The Cowboys’ defensive coordinator, a proud member of a blitz-crazed family, has an explanation for his conservative play-calling in last week’s whipping by the Seattle Seahawks. Ryan attributes it to circumstances, not a sudden, stunning change in philosophy.
The Cowboys came with five-plus-man pressures on only six of the 25 times that Seattle quarterback Russell Wilson dropped back to pass. That came a week after the Arizona Cardinals rattled the rookie QB by blitzing more than half the time.
“We never got the same game that the Cardinals did,” Ryan said Friday, the first time he’s met with the media since the loss. “If we did, that kid would have woke up missing.”
Few teams have blitzed less often or more efficiently than the Cowboys this season. Ryan expects the efficiency to continue, but he promises that the Cowboys will be an aggressive, attacking defense over the course of the season.
According to ESPN Stats and Information, opposing quarterbacks have completed six of 12 passes for 45 yards and been sacked four times when the Cowboys blitzed this season. If you judge by passer rating, only the Cardinals (59.2) and Texans (58.9) have blitzed better than the Cowboys (59.4). If you go by ESPN’s QBR formula, the Cowboys (2.9) are the best.
Yet the Cowboys are blitzing on a significantly lower percentage of defensive snaps than they did last season.
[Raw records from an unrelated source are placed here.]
crystal, space group, system, theory, remark, result, expt.
C2ONSF, Pca21, -, r²SCAN+D4, -, lattice energy UL 50.9 kJ/mol, -
Sr4Ni3C5, #12, -, r2SCAN, -, cell volume per atom 17.7 Å^3/atom, -
LaAgO2, #166, -, HSE06, -, calculated minimum direct band gap 4.28 eV, -
SrCuO2, Cmcm, -, r²SCAN+U+rVV10, -, calculated VBM–CBM gap 1.82 eV, "band gap 1.42 eV (single crystal, 300 K, polarized absorption)"
Mg8Pd2Pt, #71, -, r2SCAN, -, D_calc 4.98 g/cm³; formation energy ΔEcp relative to the most competing phases 32 meV atom⁻¹; E_coh per atom 3.00 eV atom⁻¹; DOS at the Fermi level 0.28 per eV per atom, -
Nb3Mn7FeIn, P3m1, -, r2SCAN, -, cell volume per atom 14.4 Å^3/atom, -
Ca2AgZn3, #8, -, r2SCAN, -, compression modulus 52 GPa, -
In3VO6, #206, -, r²SCAN+U, -, D_calc 6.56 g/cm³; formation energy ΔEcp relative to the most competing phases 33 meV atom⁻¹, -
Ni2MnGa, I4/mmm, -, r2SCAN, -, heat of formation -0.39 eV atom⁻¹, "Ni2MnGa (Fm-3m): formation enthalpy -119 kJ/mol (give or take 0.04, by high-temperature direct reaction calorimetry)"
Fe14GaSi, #123, -, r2SCAN, -, D_calc 7.63 g/cm³; formation energy ΔEcp relative to the most competing phases 64 meV atom⁻¹; E_coh per atom 4.59 eV atom⁻¹; DOS at the Fermi level 0.49 per eV per atom, -
Fe3Al2Si4, #63, "(112) face, spin-unpolarized", r2SCAN, -, work function 4.53 eV, -
Ni2Pd13, #2, -, "PBEsol+DMFT at 600 K with a fixed double counting, paramagnetic", -, "calculated paramagnetic-phase band gap from dynamical mean-field theory 0.0 eV; DMFT mass enhancement 1.43; DMFT electronic specific heat coefficient per formula unit 118.0 mJ/(mol K²); largest DMFT instantaneous local moment m_inst along the spin quantisation axis 1.08 μ_B; maximum persistent local moment μ_loc (one Cartesian component, paramagnetic DMFT) 0.71 μ_B", -
B1 CaTe, -, -, r2SCAN, -, heat of formation -1.93 eV atom⁻¹, "formation enthalpy -263.6 kJ/mol (B1, 298.15 K)"
TiHg, #123, -, the RPA on formation and cohesion (on r²SCAN's orbitals), from hcp Ti, RPA formation energy -0.067 eV atom⁻¹, -
LiAg2F4, #70, (111) face, r2SCAN, -, work function 6.22 eV, -
Mg2P2Se6, #148, -, "diffusion Monte Carlo on cohesion (with LDA's fixed nodes, against r²SCAN+rVV10)", -, DMC correction to the cohesive energy -0.15 eV atom⁻¹, -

| Crystal | Space group | Theory | Result | measured |
|---|---|---|---|---|
| FeS2O6F2 | C2 | r2SCAN+U | ρ 2.86 g/cm³; E_compound − E_competing phases 28 meV/atom | - |
| NaGdTiGeO6 | P21 | r2SCAN+U | ρ 6.12 g/cm³; E_compound − E_competing phases 11 meV/atom | - |
| Fe5Al3O12 | P1 | GGA-PBE | ρ 4.71 g/cm³; E_compound − E_competing phases 74 meV/atom; cohesive energy (E_coh) 5.46 eV atom⁻¹ | - |
| CrSeBr | F-43m | GGA-PBE | ρ 4.74 g/cm³; E_compound − E_competing phases 13 meV/atom; cohesive energy (E_coh) 3.36 eV atom⁻¹ | - |
| CsZn4TlSb4 | I4 | r²SCAN | ρ 6.57 g/cm³; E_compound − E_competing phases 55 meV/atom; cohesive energy (E_coh) 2.04 eV atom⁻¹; Fermi-level density of states 0.51 per eV per atom | - |
| vanadium sesquioxide (V2O3) | Ibca | r²SCAN | ρ 4.84 g/cm³; E_compound − E_competing phases 21 meV/atom; cohesive energy (E_coh) 6.19 eV atom⁻¹; Fermi-level density of states 0.31 per eV per atom | V2O3 (R-3c): density 4.87 g/cm³ (293 K), cohesive energy 6.21 eV per atom (heats of formation) |
| lithium tetraiodoaluminate (LiAlI4) | P-42c | r2SCAN+rVV10 | ρ 3.89 g/cm³; E_compound − E_competing phases 7 meV/atom; cohesive energy (E_coh) 2.84 eV atom⁻¹ | - |
| Sr2CrOsO6 | R-3 | r2SCAN+rVV10 | ρ 7.26 g/cm³; E_compound − E_competing phases -93 meV/atom; cohesive energy (E_coh) 5.83 eV atom⁻¹ | - |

That’s not an intentional adjustment by Ryan.
“We will pressure their quarterback,” Ryan said. “We do play more three-man front football to go along with it, so the quarterback doesn’t just know we’re just a blitz-a-thon like every junior varsity high school football team. We’re not doing that. We’re going to play the efficient way. We prefer efficiency over stupidity, and we’re going to play it right.
“We do have great pressures. We do know when to pressure, we know how to pressure, we know how to attack protections, and that’s what you see with us. Did you see it last week? Well, no.”
Ryan said the Seahawks only lined up in three-receiver sets 10 times all game, running on eight of those occasions. Seattle spent most of the game in two- and three-tight end formations, pounding away on the ground with Marshawn Lynch, dictating down-and-distance situations in the second half.
“I know everybody was wanting to kill their quarterback,” Ryan said. “Believe me, I was wanting to hit the kid, too. They had a plan that wouldn’t allow us to do it: max protect. Any time people are running the ball downhill on you, it’s hard to do anything else until you get that run stopped. We didn’t do a good enough job, but we’re going to get that run handled. I think we have an excellent front. I know we do.
“We’ll be able to attack people the way we want to attack them.”